Given a 0-indexed string word and a character ch, reverse the segment of word that starts at index 0 and ends at the index of the first occurrence of ch (inclusive). If the character ch does not exist in word, do nothing.

For example, if word = “abcdefd” and ch = “d”, then you should reverse the segment that starts at 0 and ends at 3 (inclusive). The resulting string will be “dcbaefd”. Return the resulting string.

Example 1:

Input: word = “abcdefd”, ch = “d” Output: “dcbaefd” Explanation: The first occurrence of “d” is at index 3. Reverse the part of word from 0 to 3 (inclusive), the resulting string is “dcbaefd”. Example 2:

Input: word = “xyxzxe”, ch = “z” Output: “zxyxxe” Explanation: The first and only occurrence of “z” is at index 3. Reverse the part of word from 0 to 3 (inclusive), the resulting string is “zxyxxe”. Example 3:

Input: word = “abcd”, ch = “z” Output: “abcd” Explanation: “z” does not exist in word.

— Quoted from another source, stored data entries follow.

Provenance: each value below was estimated by a machine-learned model emulating the named method, and none was calculated or measured. Some random noise has been added.

What does ML-estimated r2SCAN give for the impurity-modified work of separation of a layer of Mg(0001) on a substrate of B-ended aluminium diboride-type ScB2(11-21) with 2/3 ML of O sandwiched between them (remark: not checked against measurements)? about 2.2 J/m².
This section concerns a single Li interstitial and the H-on-Si substitution side by side in silicon, whose binding energy (neutral pair relative to its separate neutral parts, positive if bound) in ML-estimated HSE06 is 2.13 eV.
Within the ML-estimated r2SCAN approximation, the relaxed work of adhesion for a layer of Au(111) on a substrate of BeO(11-20) (wurtzite structure) with a sheet density of 2.0e14 Cl atoms per cm² sandwiched between them (remark: not checked against measurements) takes the value 0.13 J/m².
Checked the ML-estimated HSE06 overall cluster binding energy (all species neutral, positive when more stable than the fully separated parts) for a monovacancy with two Sb and two Se substituted in its first shell in silicon and got 8.44 eV.
The value we adopt for the ML-estimated HSE06 pair binding energy (neutral charge states, negative if unbound) of silicon containing a single As atom replacing Si and one Ta atom in an interstitial position as nearest neighbours is 0.8 eV.
The ML-estimated HSE06 prediction for the pairwise binding energy of zinc-blende InP containing substitutional Se on the P site and an extra Pd atom between lattice sites as nearest neighbours (remark: all defects neutral) is 0.3 eV.
Here the neutral complex binding energy for the Cl adatom immediately neighbouring a single Fe adatom in monolayer MoS2 is given by ML-estimated HSE06 as 4.3 eV.
Note on Rh(001) bonded to ThO2(111) (fluorite structure) with 1.1e15 H atoms per square centimetre in between (remark: this method failed a lab check: a work of adhesion's change between two substrates): relaxed interfacial work of separation with ML-estimated r2SCAN+rVV10 is about 0.9 J/m2.
What does ML-estimated r2SCAN give for the dopant segregation energy of one Zn atom in an interstitial position located at the Si(111)/Pt2Ge boundary (remark: an idealized interface)? -2.0 eV.
The impurity-modified work of separation for Al(111) bonded to Hf-ended HfB2(0001) (aluminium diboride structure) with B at a dose of 3.4e14 cm^-2 in between (remark: this method has passed no lab check, and failed one on pairs that react), according to ML-estimated r2SCAN+rVV10, is 3.8 J/m2.
The ML-estimated HSE06 number for the pair binding energy (neutral charge states, negative if unbound) of Te substituting for Ge adjacent to one Pd atom in place of a host Ge atom in germanium is 2.3 eV.
Result for the Fe(110)-on-La-ended La2SiO5(010) (X1 oxyorthosilicate structure) interface carrying 4.8e14 atoms/cm² of N (remark: not checked against measurements), ML-estimated r2SCAN level, interfacial work of separation: 1.18 J/m2.
Going by ML-estimated HSE06, the binding energy (cost of moving the two defects far apart, all species neutral) for substitutional Sr on the Ce site and F at a site normally held by O side by side in CeO2 (Fm-3m) should be 3.4 eV.
What does ML-estimated r2SCAN give for the film-substrate work of separation (including relaxation, with the impurity remaining on the surface where it is more stable) of Ag(111) bonded to rhombohedral perovskite-type LaAlO3(10-14) with 9.9 H atoms per square nanometre in between (remark: not checked against measurements)? about 0.12 J/m2.
With exchange and correlation described by ML-estimated r2SCAN, the segregation energy (dopant energy at the best interface site minus that inside the semiconductor) for the Pt interstitial at the interface of amorphous La0.8Si0.2O1.6 on Si(001) (remark: an idealized interface; a learned potential made the glass) is -1.0 eV.

Surrogate-model predictions

wurtzite beryllium monoxide, W-on-Be substitution next to a Si-on-Be substitution (WBe–SiBe) by ML-estimated HSE06 => pair binding energy for (Si_{Be}-W_{Be}) (q = +4) formed from Si_{Be} (q = +2) + W_{Be} (q = +2) (> 0 is attractive) -2.54 eV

You should not do any reverse operation, the resulting string is “abcd”.

Constraints:

1 <= word.length <= 250 word consists of lowercase English letters. ch is a lowercase English letter.

/**
 * @param {string} word - The input word
 * @param {character} ch - The character to find and reverse the prefix up to
 * @return {string} - The word with the prefix reversed up to the first occurrence of ch
 */
var reversePrefix = function (word, ch) {
  // Convert the input word into an array of characters
  let result = word.split("");

  // Find the index of the specified character in the array
  let indexOfCh = result.indexOf(ch);

  // Initialize two pointers for reversing the prefix
  let left = 0;
  let right = indexOfCh;

  // Reverse the portion of the array before and including the first occurrence of ch
  while (left < right) {
    // Swap characters at left and right positions
    let temp = result[left];
    result[left] = result[right];
    result[right] = temp;

    // Move the pointers towards the center
    left++;
    right--;
  }

  // Join the array back into a string and return the result
  return result.join("");
};

Time Complexity: The time complexity of this algorithm is O(n), where n is the length of the input word. The algorithm iterates through the array once, and the reversing process takes linear time.

Space Complexity: The space complexity is O(n), as the algorithm uses an array of characters (result) with the same length as the input word.